Friday 27 May 2011

Wordsmithing Shoesmith

So Sharon Shoesmith has won her appeal.  Good.

Note, she did not succeed in persuading the Court that the Ofsted report into the department that she ran was in any way, shape or form incorrect.  The report concluded that there was something going seriously wrong under her management, that there were serious failings.  That conclusion stands.  Peter was failed by her department, and died.  Prima facie, the decision to sack her was right.

The conclusion of the Court was that the way in which she was sacked was wrong.  In this regard, the Court was absolutely right.  Balls stood up in a televised interview and announced that she was being removed from her post.  That was the first she heard of the decision.  No-one summoned her to their office to explain herself.  No-one explained that the Ofsted report was distinctly damning, and asked her if she had anything to say.  No-one, in short, gave her a chance to defend herself and her actions.  Balls just made the decision on the spot in order to save his political hide, and we are going to have to pay for that (as per usual).

Balls is unrepentant.  He obviously does not realise that the law does not allow you to act in this way.  What's more, it is Labour's employment laws that prevent this.  No employer can just decide that an employee is not up to the job and explain that their services are no longer needed.  Instead, it is necessary to sit them down, point out that what they did was utterly bloody stupid not in accordance with the way that they had been asked to operate, explain to them how you would like it done, and send them off to cock up another case try again.  Then, when the inevitable happens, you have to initiate a formal review process, asking them what extra training they need, if there is anything they need to do their job properly (note: offering them loan of a brain cell is not permitted) and warning them that failing to improve would not be a good idea.  Then you give them a few more months, and sit them down again to explain that they're not getting any better, etc etc.  then, a few months later, you have to give them a formal final warning, and then, assuming they continue to be utterly useless not up to the required standard, you can finally give them notice.

Fail to follow this elaborate and longwinded procedure to the letter, and they will have a valid claim for unfair dismissal.  You can then expect to be taken to the cleaners an employment tribunal, at which point you have a choice of either giving them £60k in compensation or paying a lawyer £60k to defend the claim in the hope that you win (which you won't).  And no, you don't get those costs back, even if you do actually win.

And I know this to be true, because I've been through it. Thankfully, we avoided the tribunal stage.

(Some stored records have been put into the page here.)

Calculations on a sheet of CuAlPBr (-0.5% biaxial strain in its plane) with r²SCAN (remark: doubtful) yield an E_vac − EF of 4.52 eV.
Calculations on a sheet of GeSe2 (+0.8% biaxial strain in its plane) with GGA-PBEsol yield an E_vac − EF of 5.64 eV.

DFT results

r²SCAN gives chalcopyrite-type SnZnP2 a calculated density of 4.52 g/cm^3, a decomposition energy (negative if stable) of -26 meV per atom and a cohesive energy (E_coh) of 3.15 eV per atom. In experiments on SnZnP2 (I-42d), the density is 4.527 g/cm³ (chalcopyrite, X-ray).
r2SCAN+rVV10 predicts that Bi5Se8 [F-43m] has an average volume per atom of 33.0 Å^3/atom.
HSE gives LiSbO3 [Pnna, No. 52] an ion-clamped dielectric constant of 3.40, a lowest zone-centre optical mode frequency of 79 cm⁻¹ and a max. Gamma-point phonon frequency (incl. LO/TO splitting) of 812 cm⁻¹.
r²SCAN predicts that Al4SiO8 [C2/m, No. 12] has a calculated smallest direct band-gap energy Eg,dir of 5.58 eV. Experimentally, Al4SiO8 (mullite, Pbam) has a band gap of 7.7 eV (single crystal, 2:1-mullite).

First-principles data

## supported Ti_5 cluster on a single layer of MoS2, energetically preferred 3D or upright adsorption geometry
r2SCAN+rVV10 results
r_min(Ti-Ti) within the cluster: 2.51 angstrom
shortest bond length to surface S: 2.27 angstrom
sum of the Bader charges of the cluster atoms: 3.51 e
net Hirshfeld spin moment of the cluster: 0.9 μB
adhesion energy from a single-point free-cluster reference at the supported geometry (positive if bound): 8.44 eV

## a 4-atom Ti cluster on monolayer h-BN, lowest heaped or upright form
r2SCAN+rVV10 results
r_min(Ti-Ti) within the cluster: 2.50 angstrom
shortest bond length to surface N: 2.16 angstrom
sum of the Bader charges of the cluster atoms: 1.46 e
net Hirshfeld spin moment of the cluster: 1.9 μB
adhesion energy from a single-point free-cluster reference at the supported geometry (positive if bound): 2.51 eV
Computed values

When monoclinic LiFeP2O7 [P21] is calculated with r2SCAN+U, the average phonon frequency of the Li atoms is 366 1/cm, the average phonon frequency of the Fe atoms is 251 1/cm, the average phonon frequency of the P atoms is 643 1/cm and the average phonon frequency of the O atoms is 524 1/cm.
{"compound": "a-InGaZnO₄ model prepared by cooling at 3 K/ps", "system": "In atom (neighbours O at 2.14, 2.14, 2.17, 2.20 and 2.23 Å; nearest metal Zn at 3.13 Å; 2.63 Å from the defect) at interstitial H (charge +1; as a hydroxyl; nearest metals Ga at 2.3 Å, Ga at 2.4 Å, In at 2.6 Å, Ga at 3.0 Å and Ga at 3.0 Å)", "method": "r²SCAN ΔSCF", "remark": "not checked against measurements; a learned potential made the glass; without the cell's charged background, about 0.2 eV higher per unit of positive charge", "core-level In 3d binding-energy shift (relative to its element's mean in the defect-free film) [eV]": 0.58}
First-principles data

| Formula | Space group | Functional | Remark | Result |
|---|---|---|---|---|
| BaCu2O4 | #62 | r2SCAN+U | - | signed distance to the hull of all other phases (positive above) 32 meV/atom |
| Cs2CuNbTe4 | #70 | r²SCAN | - | signed distance to the hull of all other phases (positive above) -4 meV/atom |
| CuAu3Ga2Al2Te8 | P-4 | r2SCAN+rVV10 | with spin-orbit coupling | signed distance to the hull of all other phases (positive above) 41 meV/atom |
| O13Ti5V2 | #2 | r2SCAN+U | - | signed distance to the hull of all other phases (positive above) 14 meV/atom |
| Ag5TlSe | P4/nmm | r2SCAN+rVV10 | - | signed distance to the hull of all other phases (positive above) 19 meV/atom; DOS at the Fermi level 0.20 per eV per atom |
| Ga2In7Ni9 | #191 | r²SCAN | - | signed distance to the hull of all other phases (positive above) 0 meV/atom; DOS at the Fermi level 0.41 per eV per atom |
| GeHgS4Zn | #82 | r2SCAN+rVV10 | - | signed distance to the hull of all other phases (positive above) 24 meV/atom |
| O4TaTi | #7 | r2SCAN+U | - | signed distance to the hull of all other phases (positive above) 31 meV/atom |
| VO | Cmcm | r2SCAN+U | - | signed distance to the hull of all other phases (positive above) 19 meV/atom |
| FeSi-type OsSi | #198 | r²SCAN | - | signed distance to the hull of all other phases (positive above) -2 meV/atom |
| AmO | Fm-3m | r²SCAN | with spin-orbit coupling | signed distance to the hull of all other phases (positive above) 43 meV/atom |
| C4N5Nb5Sc4 | #164 | r²SCAN | - | signed distance to the hull of all other phases (positive above) 23 meV/atom; DOS at the Fermi level 0.25 per eV per atom |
Calculated properties

| Compound | Symmetry | System | Functional | Remark | Result |
|---|---|---|---|---|---|
| SnMo₃S₆Se₂ | P3m1 | - | GFN1-xTB (tight binding) | - | DOS near EF (about ±0.4 eV) 0.116 states/eV per atom |
| MgRb₂ClBr₃(100) surface | Immm | 12.5 Å film | r2SCAN+D3(BJ) | - | ionisation energy 5.85 eV |
| CoMo₂W₂ | Cm | - | HSE06 | doubtful: it includes the strain energy of another functional's geometry | formation enthalpy 0.14 eV per atom |
| Zn₅Zr₂Sc(100) surface | I4/mmm | 11.1 Å film | PBEsol | - | DOS near EF (about ±0.2 eV) 0.769 states/eV per atom |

We ran DFT (PBE) on wurtzite zinc monosulfide (uniaxial strain ∥ [0001]: -0.5%) and found that its average lateral strain is 0.120 %.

So what is disgusting about this affair is not Shoesmith's somewhat hollow victory, but the utter brass neck of Balls to flagrantly break the employment laws that his party imposed on the rest of us, and then waltz off leaving the bill on our laps.  If there is a lesson to learn from this affair, it is that a decision which was clearly right (both at the time and in retrospect) should not be challengeable on procedural grounds.  That one change would help employers across the country - and encourage them to try out more new employees.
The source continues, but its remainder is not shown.